(WORK ORDER): Please copy, exactly as they appear below, the lines from the one containing "Simulated; not a measurement." through the one containing "on silicon. Between".

(DATA):
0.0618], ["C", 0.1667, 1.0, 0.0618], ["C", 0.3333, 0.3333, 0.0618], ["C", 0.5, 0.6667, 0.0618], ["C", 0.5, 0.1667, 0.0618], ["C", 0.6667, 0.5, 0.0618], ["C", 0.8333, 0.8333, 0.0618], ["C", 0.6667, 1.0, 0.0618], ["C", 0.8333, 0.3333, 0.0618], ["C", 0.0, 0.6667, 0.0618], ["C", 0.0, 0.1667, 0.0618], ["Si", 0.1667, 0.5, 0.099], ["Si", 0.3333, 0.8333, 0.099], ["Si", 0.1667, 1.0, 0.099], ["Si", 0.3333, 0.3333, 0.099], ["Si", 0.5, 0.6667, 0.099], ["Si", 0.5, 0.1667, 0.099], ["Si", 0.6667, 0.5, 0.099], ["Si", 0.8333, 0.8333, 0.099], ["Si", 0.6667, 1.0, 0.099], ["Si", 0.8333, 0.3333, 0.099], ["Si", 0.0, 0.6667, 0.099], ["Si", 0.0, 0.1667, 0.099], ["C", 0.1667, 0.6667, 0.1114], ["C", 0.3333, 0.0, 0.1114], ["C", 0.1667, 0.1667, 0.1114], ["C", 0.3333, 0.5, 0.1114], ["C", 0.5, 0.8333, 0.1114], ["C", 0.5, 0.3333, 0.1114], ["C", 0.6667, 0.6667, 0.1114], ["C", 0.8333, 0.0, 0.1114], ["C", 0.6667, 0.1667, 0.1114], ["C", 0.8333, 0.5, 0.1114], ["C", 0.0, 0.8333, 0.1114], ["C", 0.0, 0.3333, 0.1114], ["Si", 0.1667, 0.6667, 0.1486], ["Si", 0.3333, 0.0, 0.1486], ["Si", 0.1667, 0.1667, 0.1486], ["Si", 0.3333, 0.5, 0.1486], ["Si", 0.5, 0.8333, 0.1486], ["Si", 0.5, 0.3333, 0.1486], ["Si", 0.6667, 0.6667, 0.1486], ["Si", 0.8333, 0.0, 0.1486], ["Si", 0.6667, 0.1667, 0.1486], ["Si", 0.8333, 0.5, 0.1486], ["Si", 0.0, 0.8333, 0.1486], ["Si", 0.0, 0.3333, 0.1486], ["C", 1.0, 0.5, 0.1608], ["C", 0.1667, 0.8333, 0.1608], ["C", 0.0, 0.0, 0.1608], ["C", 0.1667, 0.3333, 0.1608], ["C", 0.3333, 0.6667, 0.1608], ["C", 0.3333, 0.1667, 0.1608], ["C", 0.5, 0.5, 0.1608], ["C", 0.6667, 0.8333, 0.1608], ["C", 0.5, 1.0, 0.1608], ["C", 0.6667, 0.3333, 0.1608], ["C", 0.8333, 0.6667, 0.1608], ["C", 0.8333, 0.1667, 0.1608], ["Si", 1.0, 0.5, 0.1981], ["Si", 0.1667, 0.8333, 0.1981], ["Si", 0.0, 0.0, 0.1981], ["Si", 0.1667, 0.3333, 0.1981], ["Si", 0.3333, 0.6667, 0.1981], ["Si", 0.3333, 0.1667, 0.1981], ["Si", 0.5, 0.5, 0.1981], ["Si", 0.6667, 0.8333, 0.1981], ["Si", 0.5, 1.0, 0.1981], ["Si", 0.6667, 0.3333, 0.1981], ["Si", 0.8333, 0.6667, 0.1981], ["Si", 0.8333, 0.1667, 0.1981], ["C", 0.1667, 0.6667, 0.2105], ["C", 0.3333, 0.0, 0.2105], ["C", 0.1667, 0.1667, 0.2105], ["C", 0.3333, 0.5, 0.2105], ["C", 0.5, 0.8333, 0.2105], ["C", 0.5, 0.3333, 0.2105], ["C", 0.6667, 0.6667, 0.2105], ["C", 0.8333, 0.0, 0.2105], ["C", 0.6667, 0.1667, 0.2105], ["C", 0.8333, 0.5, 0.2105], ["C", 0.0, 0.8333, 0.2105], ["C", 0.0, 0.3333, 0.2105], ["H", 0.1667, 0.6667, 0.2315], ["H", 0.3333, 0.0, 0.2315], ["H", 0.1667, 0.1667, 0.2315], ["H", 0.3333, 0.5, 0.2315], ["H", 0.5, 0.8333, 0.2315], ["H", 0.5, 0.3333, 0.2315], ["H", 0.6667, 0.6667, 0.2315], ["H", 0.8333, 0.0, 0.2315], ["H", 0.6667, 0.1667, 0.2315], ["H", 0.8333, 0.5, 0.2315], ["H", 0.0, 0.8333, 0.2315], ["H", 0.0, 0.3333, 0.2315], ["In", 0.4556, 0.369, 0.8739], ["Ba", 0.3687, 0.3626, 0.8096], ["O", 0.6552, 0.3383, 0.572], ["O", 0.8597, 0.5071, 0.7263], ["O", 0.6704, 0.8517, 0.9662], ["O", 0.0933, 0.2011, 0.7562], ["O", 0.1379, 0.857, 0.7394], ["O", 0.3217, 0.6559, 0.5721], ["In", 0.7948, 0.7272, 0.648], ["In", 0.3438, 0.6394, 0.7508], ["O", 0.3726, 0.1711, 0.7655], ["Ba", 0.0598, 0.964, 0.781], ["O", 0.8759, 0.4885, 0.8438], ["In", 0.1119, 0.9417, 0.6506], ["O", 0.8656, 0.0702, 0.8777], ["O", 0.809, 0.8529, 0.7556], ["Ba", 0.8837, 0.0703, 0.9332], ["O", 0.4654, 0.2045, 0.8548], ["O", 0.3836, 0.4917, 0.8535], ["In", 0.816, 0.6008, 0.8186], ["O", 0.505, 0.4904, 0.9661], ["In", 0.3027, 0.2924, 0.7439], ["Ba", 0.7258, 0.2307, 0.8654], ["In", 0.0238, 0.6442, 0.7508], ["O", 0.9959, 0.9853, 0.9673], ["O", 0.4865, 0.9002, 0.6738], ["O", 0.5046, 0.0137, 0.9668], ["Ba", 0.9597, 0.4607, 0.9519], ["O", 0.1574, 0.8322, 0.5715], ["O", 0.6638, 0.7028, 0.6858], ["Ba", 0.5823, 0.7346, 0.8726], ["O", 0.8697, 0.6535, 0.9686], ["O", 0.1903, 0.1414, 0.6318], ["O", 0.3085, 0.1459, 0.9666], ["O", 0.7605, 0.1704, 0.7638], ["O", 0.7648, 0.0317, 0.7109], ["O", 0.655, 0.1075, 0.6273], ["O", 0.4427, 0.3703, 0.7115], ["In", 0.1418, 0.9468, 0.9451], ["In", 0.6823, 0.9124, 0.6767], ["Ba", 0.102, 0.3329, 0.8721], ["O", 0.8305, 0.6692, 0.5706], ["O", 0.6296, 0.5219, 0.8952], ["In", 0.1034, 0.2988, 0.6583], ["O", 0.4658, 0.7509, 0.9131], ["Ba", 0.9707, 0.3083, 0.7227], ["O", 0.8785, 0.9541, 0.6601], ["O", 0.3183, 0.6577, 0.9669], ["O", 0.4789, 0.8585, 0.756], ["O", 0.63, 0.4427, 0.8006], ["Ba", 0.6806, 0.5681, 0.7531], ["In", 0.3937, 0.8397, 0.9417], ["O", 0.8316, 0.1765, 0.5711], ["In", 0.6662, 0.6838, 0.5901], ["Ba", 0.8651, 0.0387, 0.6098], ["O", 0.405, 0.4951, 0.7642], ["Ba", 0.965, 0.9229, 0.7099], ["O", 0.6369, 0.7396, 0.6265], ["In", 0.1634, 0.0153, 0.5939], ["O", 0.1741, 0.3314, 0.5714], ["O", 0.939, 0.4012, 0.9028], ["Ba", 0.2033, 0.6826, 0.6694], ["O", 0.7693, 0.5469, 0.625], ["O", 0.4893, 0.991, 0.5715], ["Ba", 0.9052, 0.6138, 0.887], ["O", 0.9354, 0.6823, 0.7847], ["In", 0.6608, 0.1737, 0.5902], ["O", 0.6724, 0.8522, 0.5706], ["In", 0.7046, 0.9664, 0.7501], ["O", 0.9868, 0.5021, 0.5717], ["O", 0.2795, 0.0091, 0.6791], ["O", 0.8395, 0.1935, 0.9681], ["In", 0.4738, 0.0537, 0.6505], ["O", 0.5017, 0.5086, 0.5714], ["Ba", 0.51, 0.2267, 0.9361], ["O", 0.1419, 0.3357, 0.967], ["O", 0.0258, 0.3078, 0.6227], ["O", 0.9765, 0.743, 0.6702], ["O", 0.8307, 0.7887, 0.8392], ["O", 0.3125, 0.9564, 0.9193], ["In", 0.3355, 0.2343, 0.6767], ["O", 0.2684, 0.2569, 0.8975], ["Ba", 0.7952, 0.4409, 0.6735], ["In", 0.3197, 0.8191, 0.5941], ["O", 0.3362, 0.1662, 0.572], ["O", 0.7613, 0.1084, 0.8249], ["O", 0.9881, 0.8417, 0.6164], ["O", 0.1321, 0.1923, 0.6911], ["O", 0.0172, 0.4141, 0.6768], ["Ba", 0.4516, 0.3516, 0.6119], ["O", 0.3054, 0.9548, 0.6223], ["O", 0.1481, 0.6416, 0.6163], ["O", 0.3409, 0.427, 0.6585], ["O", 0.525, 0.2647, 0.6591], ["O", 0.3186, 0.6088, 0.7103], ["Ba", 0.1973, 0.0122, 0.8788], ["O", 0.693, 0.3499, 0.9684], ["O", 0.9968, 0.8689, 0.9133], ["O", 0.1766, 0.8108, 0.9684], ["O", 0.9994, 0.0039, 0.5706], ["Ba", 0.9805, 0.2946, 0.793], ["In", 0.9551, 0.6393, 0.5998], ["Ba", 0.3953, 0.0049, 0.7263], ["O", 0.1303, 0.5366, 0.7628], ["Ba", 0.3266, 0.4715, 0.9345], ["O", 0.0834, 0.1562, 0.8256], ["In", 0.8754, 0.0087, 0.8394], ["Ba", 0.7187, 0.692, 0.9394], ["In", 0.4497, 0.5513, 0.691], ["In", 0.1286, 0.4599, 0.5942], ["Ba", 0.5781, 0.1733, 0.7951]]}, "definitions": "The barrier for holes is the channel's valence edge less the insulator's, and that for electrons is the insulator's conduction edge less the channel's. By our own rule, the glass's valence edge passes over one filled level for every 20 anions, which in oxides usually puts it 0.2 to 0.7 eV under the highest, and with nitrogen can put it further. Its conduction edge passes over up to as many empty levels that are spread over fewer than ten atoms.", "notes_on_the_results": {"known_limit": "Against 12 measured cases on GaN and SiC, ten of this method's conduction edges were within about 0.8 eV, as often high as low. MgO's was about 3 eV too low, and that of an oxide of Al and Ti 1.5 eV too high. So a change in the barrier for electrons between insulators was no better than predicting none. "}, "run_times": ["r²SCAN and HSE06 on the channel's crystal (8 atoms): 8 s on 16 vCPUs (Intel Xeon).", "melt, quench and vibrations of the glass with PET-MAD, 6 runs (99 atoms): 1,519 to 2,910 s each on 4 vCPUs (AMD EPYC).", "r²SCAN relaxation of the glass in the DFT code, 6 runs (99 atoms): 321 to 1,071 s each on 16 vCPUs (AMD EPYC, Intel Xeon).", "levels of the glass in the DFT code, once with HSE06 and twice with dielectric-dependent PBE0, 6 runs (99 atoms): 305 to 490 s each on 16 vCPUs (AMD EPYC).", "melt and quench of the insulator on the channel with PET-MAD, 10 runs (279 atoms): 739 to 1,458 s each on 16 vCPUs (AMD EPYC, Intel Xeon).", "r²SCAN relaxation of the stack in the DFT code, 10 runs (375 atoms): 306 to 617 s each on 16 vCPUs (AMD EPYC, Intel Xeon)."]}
* * *
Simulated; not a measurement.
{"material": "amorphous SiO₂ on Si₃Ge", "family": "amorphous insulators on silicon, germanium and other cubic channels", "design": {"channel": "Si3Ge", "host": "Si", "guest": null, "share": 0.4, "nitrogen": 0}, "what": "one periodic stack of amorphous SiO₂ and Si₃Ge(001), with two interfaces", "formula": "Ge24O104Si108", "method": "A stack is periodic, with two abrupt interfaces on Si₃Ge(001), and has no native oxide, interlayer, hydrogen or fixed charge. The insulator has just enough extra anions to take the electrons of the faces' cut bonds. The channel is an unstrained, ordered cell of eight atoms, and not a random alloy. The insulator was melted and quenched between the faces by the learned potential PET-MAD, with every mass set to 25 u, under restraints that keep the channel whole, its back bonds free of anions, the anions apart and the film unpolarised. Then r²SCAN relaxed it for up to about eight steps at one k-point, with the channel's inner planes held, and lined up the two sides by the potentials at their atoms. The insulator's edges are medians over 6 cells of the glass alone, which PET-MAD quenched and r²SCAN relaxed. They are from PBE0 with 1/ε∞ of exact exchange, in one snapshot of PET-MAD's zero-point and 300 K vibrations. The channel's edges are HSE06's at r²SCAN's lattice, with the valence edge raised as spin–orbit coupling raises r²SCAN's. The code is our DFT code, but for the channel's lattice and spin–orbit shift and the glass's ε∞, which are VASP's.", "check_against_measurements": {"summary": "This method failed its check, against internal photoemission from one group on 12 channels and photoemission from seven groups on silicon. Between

(OUTPUT FOR THIS TASK):
Simulated; not a measurement.
{"material": "amorphous SiO₂ on Si₃Ge", "family": "amorphous insulators on silicon, germanium and other cubic channels", "design": {"channel": "Si3Ge", "host": "Si", "guest": null, "share": 0.4, "nitrogen": 0}, "what": "one periodic stack of amorphous SiO₂ and Si₃Ge(001), with two interfaces", "formula": "Ge24O104Si108", "method": "A stack is periodic, with two abrupt interfaces on Si₃Ge(001), and has no native oxide, interlayer, hydrogen or fixed charge. The insulator has just enough extra anions to take the electrons of the faces' cut bonds. The channel is an unstrained, ordered cell of eight atoms, and not a random alloy. The insulator was melted and quenched between the faces by the learned potential PET-MAD, with every mass set to 25 u, under restraints that keep the channel whole, its back bonds free of anions, the anions apart and the film unpolarised. Then r²SCAN relaxed it for up to about eight steps at one k-point, with the channel's inner planes held, and lined up the two sides by the potentials at their atoms. The insulator's edges are medians over 6 cells of the glass alone, which PET-MAD quenched and r²SCAN relaxed. They are from PBE0 with 1/ε∞ of exact exchange, in one snapshot of PET-MAD's zero-point and 300 K vibrations. The channel's edges are HSE06's at r²SCAN's lattice, with the valence edge raised as spin–orbit coupling raises r²SCAN's. The code is our DFT code, but for the channel's lattice and spin–orbit shift and the glass's ε∞, which are VASP's.", "check_against_measurements": {"summary": "This method failed its check, against internal photoemission from one group on 12 channels and photoemission from seven groups on silicon. Between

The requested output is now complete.